A spokesman for Clinton's Senate office, Philippe Reines, told ABC News that no one from Clinton's Senate office, her campaign, or from the office of former President Clinton have had any contact with the University of Arkansas about delaying the release of the Diane Blair papers.
"It's not a conspiracy," Dillard told ABC News. No representative of the Clintons has been in touch with the Library, he said. "No, absolutely not. No political campaign has been in touch with us. Nor have any individuals been in touch with us asking us to do anything different from what we would normally do."
The library newsletter indicated that two years ago Jones had extra help in processing the papers.
"Visitors to the Library's Special Collections Department might notice two students working diligently processing the papers of the late Professor Diane Blair," wrote the University Of Arkansas Library Newsletter in 2005. "These students are the first two Diane Blair Interns appointed by the University Honors College in a collaborative venture with the University Libraries."
Intern Lindley Carruth Shedd "commented that she finds her work in the Blair papers fascinating, and she believes the Blair collection "will be a great resource to those who want to study women's issues, state politics, or Bill and Hillary Clinton."
Two biographies of Clinton released this year and criticized by the Clinton campaign -- Jeff Gerth and Don Van Natta Jr.'s "Her Way" and Carl Bernstein's "A Woman In Charge" -- reported on the Blair papers as a treasure trove of information about the 1992 Clinton campaign.
Blair's "questions, based on extensive preparation," wrote Gerth and Van Natta, "elicited candid remarks from aides who trusted her. She chronicled the highs and lows of a dogged campaign and quickly generated a mountain of insightful information.

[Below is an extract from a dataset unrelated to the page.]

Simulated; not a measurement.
{"formula": "AgCuInGaTe4", "space_group": "I-4", "property": "point defect", "of": {"defect": "Mg on Ga's site"}, "method": {"name": "HSE06 supercell at one k-point, with the atoms held where r²SCAN+rVV10 left them after a search in PBEsol, and corrected for its size", "program": "VASP 6.6.1, with our DFT code for the band gap and the permittivities, and pydefect 0.10.1 for the correction", "known_error": "Only two deep acceptors' levels were checked, which were 0.06 and 0.13 eV deeper than measured."}, "notes": ["Charges from +1 to −1 were calculated, in a supercell of 48 atoms whose images lie 11.6 Å apart. There, at one mean-value k-point, away from Γ, VASP relaxed eight defect structures with PBEsol, and then, with r²SCAN+rVV10, the best at each charge that the defect held. A relaxation stops, often at its first step in the second functional, once it is predicted to gain under 4 meV more in the first or 8 meV in the second, and that gain is counted. One that runs out of steps may have up to 50 meV left. The size correction (after Kumagai and Oba) uses a static permittivity of 12.8 to 13.4 by axis.", "Only the nearest neighbours are listed, so longer bonds may be left out.", "A shallow level's depth isn't the hybrid's own, since the model takes its mass and permittivity from the study in r²SCAN.", "The remaining notes are on the crystal's structure and ground state.", "r²SCAN+rVV10 puts Cu's and Ag's filled d levels too high, so such a compound's gap is typically 0.6 to 1.1 eV too narrow, and can close.", "With spin–orbit coupling a gap in r²SCAN+rVV10 is usually too narrow, so it needn't be nearer the real one than the gap without."], "caution": "Some of these results are doubtful; see the notes after them.", "values": {"host_band_gap_eV": 1.1, "stable_charges": [0, -1], "transition_levels": [{"charges": "0/-1", "above_valence_band_eV": 0.03, "below_conduction_band_eV": 1.08, "kind": "shallow acceptor"}]}, "structure": {"cell": {"a": 6.256, "c": 12.25}, "sites": [["Ag", "2a", 0, 0, 0], ["Cu", "2c", 0, 0.5, 0.25], ["In", "2d", 0, 0.5, 0.75], ["Ga", "2b", 0, 0, 0.5], ["Te", "8g", 0.2241, 0.2581, 0.3744]], "relaxed_in": "r²SCAN+rVV10", "starting_structure": "a calculated one from the Materials Project"}, "ground_state": {"method": "r²SCAN+rVV10", "program": "our DFT code", "energy_above_hull_meV_per_atom": 5, "magnetic_order": "none"}, "notes_on_the_results": {"notes": ["VASP then ran HSE06 on two of the defect's structures and on the perfect cell, with the atoms held. Those are the states that were stable in r²SCAN or might become so, and the hybrid hasn't tested any other charge. The valence-band top is the perfect cell's highest level, moved by r²SCAN's step from its k-point to the true top, and the gap of 1.1 eV is HSE06's by our DFT code. These values leave out spin–orbit coupling, which narrows the ground state's gap by 0.18 eV.", "As the Fermi level rises through the gap, the defect's charge goes from 0 to −1. (0/−1) is shallow: no deeper state of its hole was found, and a hydrogen-like model with a calculated band mass of 0.31 free-electron masses binds it by roughly 0.025 eV. No positive state was found to be stable in the gap.", "Counting from the valence-band top, the study from r²SCAN+rVV10's energies, in the same gap, has (0/−1) shallow, about 0.025 eV from the valence-band top by a hydrogen-like model.", "At a charge of −1, it has 4 Te at 2.73 Å, where Ga had 4 Te at 2.63 Å.", "In HSE06 some of the charge is in a band at a charge of 0, so that state is left out.", "These further numbers aren't settled. A state at a charge of 0 isn't counted, since some of the charge is in a band. If it is counted, then by HSE06's own states, at 0 and −1, (0/−1) lies 0.07 eV above the valence-band top. The energy of so spread a hole depends on the cell. At its one k-point, the perfect crystal's highest filled level lies 0.19 eV below the valence-band top, and the hole gains up to 0.09 eV by exchange with itself."]}, "run_times": {"this_property": ["Our DFT code, r²SCAN single point, 2 runs (8 atoms): 13 s (36 k-points) and 27 s (144 k-points) on 4 vCPUs (Intel Xeon Platinum 8488C).", "Our DFT code, r²SCAN single point with band energies, 3 runs (8 atoms): from 14 s (5×5×5 k-mesh, bands at 3 k-points) to 46 s (75 k-points, bands at 4 k-points) on 4 vCPUs, summing to 1.7 min.", "Our DFT code, HSE06 single point with band energies (8 atoms, 75 k-points, bands at 1 k-point): 69 s on 16 vCPUs (Intel Xeon).", "Our DFT code, r²SCAN DFPT Γ-point phonons, permittivity and Born charges with their ground state (8 atoms, 144 k-points, further k-points of its own for the field's response): 2.8 min on 16 vCPUs (Intel Xeon).", "pydefect, finite-size charge corrections, 8 runs: 2 to 3 s each on 4 vCPUs, summing to 21 s.", "Its runs, timed or not, include those on the perfect crystal, and the semilocal search for the defect's structures."]}}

In the end, she compiled her lengthy report -- the introduction alone numbered thirty pages -- into 'big bound volumes.'" Bernstein was able to interview Blair before her death and see the papers.
Dillard said he did not know when the Blair Papers would be made available, and he said the Library would not release her 1992 report separately since it was not customary.
"We always open a collection in its entirety because individual component parts do not always make sense," he said.
Despite Clinton's suggestions that she would support a more transparent government as President, Newsweek first reported, that in November 2002 former President Bill Clinton specifically requested that the Archives "consider for withholding" various "confidential communications" including those pertaining to "sensitive policy, personal or political" matters as well as "communications directly between the President and First Lady, and their families, unless routine in nature."
The term "withhold" is a term of art relating to presidential papers not necessarily meaning that the papers be kept from the public, but rather that they be reviewed before release.
Historians have complained that while the decision of what to release is ultimately up to the National Archives, Clinton's letter at the very least doesn't expedite the process and may even be delaying it, though the former President disputes that.